The USSR's dissolution resulted in the creation of not only fifteen recognized states but also of four non-recognized statelets: Nagorno-Karabakh, South Ossetia, Abkhazia, and Transnistria. Their polities comprise networks with state-like elements. Since the early 1990s, the four pseudo-states have been continously dependent on their sponsor countries (Russia, Armenia), and contesting the territorial integrity of their parental nation-states Azerbaijan, Georgia, and Moldova. In 2014, the outburst of Russia-backed separatism in Eastern Ukraine led to the creation of two more para-states, the Donetsk People's Republic (DNR) and the Luhansk People's Republic (LNR), whose leaders used the experience of older de facto states. In 2020, this growing network of de facto states counted an overall population of more than 4 million people. The essays collected in this volume address such questions as: How do post-Soviet de facto states survive and continue to grow? Is there anything specific about the political ecology of Eastern Europe that provides secessionism with the possibility to launch state-making processes in spite of international sanctions and counteractions of their parental states? How do secessionist movements become embedded in wider networks of separatism in Eastern and Western Europe? What is the impact of secessionism and war on the parental states? The contributors are Jan Claas Behrends, Petra Colmorgen, Bruno Coppieters, Nataliia Kasianenko, Alice Lackner, Mikhail Minakov, and Gwendolyn Sasse.

Task set:
(a) List every contributor to the volume who is named in the page excerpt on post-Soviet de facto states.
(b) According to the page excerpt on post-Soviet de facto states, what overall population did the growing network of these states count in 2020?
(c) Does each of these statements agree with the page excerpt on post-Soviet de facto states? Reply yes or no to each and quote the words that decide it. (i) The dissolution of the USSR resulted in four non-recognized statelets. (ii) Separatism in Eastern Ukraine led to the creation of three more para-states in 2014. (iii) The leaders of the DNR and the LNR used the experience of older de facto states.

Input data:
HSE06 on r2SCAN geometries predicts that an O atom (bonded to 2 In, 1 Ga and 1 Zn; 2.74 Å from the defect) at interstitial H (charge -1; as H on metal; nearest metals In at 1.8 Å, Zn at 1.9 Å, Zn at 1.9 Å, Zn at 2.3 Å and Ga at 3.2 Å) in amorphous mixed oxide of indium, gallium and zinc in the atomic proportions 2:1:1 (remark: such values missed their lab check; a learned potential made the glass; usually not the lowest form at this charge) has a nuclear quadrupole coupling constant C_Q of ¹⁷O of -2.32 MHz.

r²SCAN gives an O atom (bonded to 2 In and 1 Ga; 3.28 Å from the defect) at interstitial H (charge +1; as a hydroxyl; nearest metals Zn at 2.4 Å, In at 2.6 Å, In at 2.9 Å, In at 3.1 Å and Ga at 3.2 Å) in amorphous InGaZnO4 of low density (5.24 g/cm³) (remark: such values missed their lab check; a learned potential made the glass) a nuclear quadrupole coupling constant C_Q of ¹⁷O of 5.44 MHz and an EFG asymmetry parameter η of 0.60.

LAK on r2SCAN geometries predicts that an O atom (bonded to 1 In, 1 Ga and 1 Zn at 1.80 to 2.19 Å) in amorphous mixed oxide of indium, gallium and zinc in the atomic proportions 1:3:2 (defect-free, quenched sample 2) (remark: such values missed their lab check; a learned potential made the glass) has a nuclear quadrupole coupling constant C_Q of ¹⁷O of 4.77 MHz.

HSE06 on r2SCAN geometries predicts that an O atom (bonded to 3 In and 1 Zn at 1.99 to 2.20 Å) in amorphous mixed oxide of indium, gallium and zinc in the atomic proportions 3:1:2 (defect-free, quenched sample 1) (remark: such values missed their lab check; a learned potential made the glass) has a nuclear quadrupole coupling constant C_Q of ¹⁷O of -1.97 MHz.

HSE06 on r2SCAN geometries gives an O atom (bonded to 2 In and 1 Zn at 1.92 to 2.17 Å) in amorphous mixed oxide of indium, gallium and zinc in the atomic proportions 3:1:1 (defect-free, quenched sample 1) (remark: such values missed their lab check; a learned potential made the glass; the sign means little, as η is near 1) a nuclear quadrupole coupling constant C_Q of ¹⁷O of -2.79 MHz.

r²SCAN predicts that an O atom (bonded to 4 Ga; 2.69 Å from the defect) at an O vacancy (charge 0; the missing O was bonded to 3 Ga; nearest metals Ga at 1.5 Å, Ga at 1.7 Å, Ga at 2.0 Å, Ga at 2.8 Å and Ga at 3.1 Å) in non-crystalline Ga₂O₃ (remark: such values missed their lab check; a learned potential made the glass) has a nuclear quadrupole coupling constant C_Q of ¹⁷O of 2.95 MHz and an EFG asymmetry parameter η of 0.44.

r²SCAN gives an O atom (bonded to 2 In and 1 Ga; 3.71 Å from the defect) at interstitial H (charge +1; as a hydroxyl; nearest metals Ga at 2.4 Å, In at 2.5 Å, Ga at 2.5 Å, Zn at 2.6 Å and Ga at 2.9 Å) in amorphous mixed oxide of indium, gallium and zinc in the atomic proportions 2:2:1 (remark: such values missed their lab check; a learned potential made the glass) a nuclear quadrupole coupling constant C_Q of ¹⁷O of 5.04 MHz and an EFG asymmetry parameter η of 0.72.

HSE06 on r2SCAN geometries gives an O atom (bonded to 3 In; 3.28 Å from the defect) at an O vacancy (charge 0; the missing O was bonded to 2 In and 1 Zn; nearest metals In at 1.7 Å, In at 1.9 Å, Zn at 2.1 Å, In at 3.4 Å and In at 3.5 Å) in amorphous In-Ga-Zn oxide (In:Ga:Zn = 10:1:1) (remark: such values missed their lab check; a learned potential made the glass; it may ionize in a larger cell) a nuclear quadrupole coupling constant C_Q of ¹⁷O of 4.25 MHz.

Answers to the tasks:
(a) Jan Claas Behrends, Petra Colmorgen, Bruno Coppieters, Nataliia Kasianenko, Alice Lackner, Mikhail Minakov, and Gwendolyn Sasse.

(b) More than 4 million people.

(c)
(i) Yes: "four non-recognized statelets".
(ii) No: "led to the creation of two more para-states".
(iii) Yes: "whose leaders used the experience of older de facto states".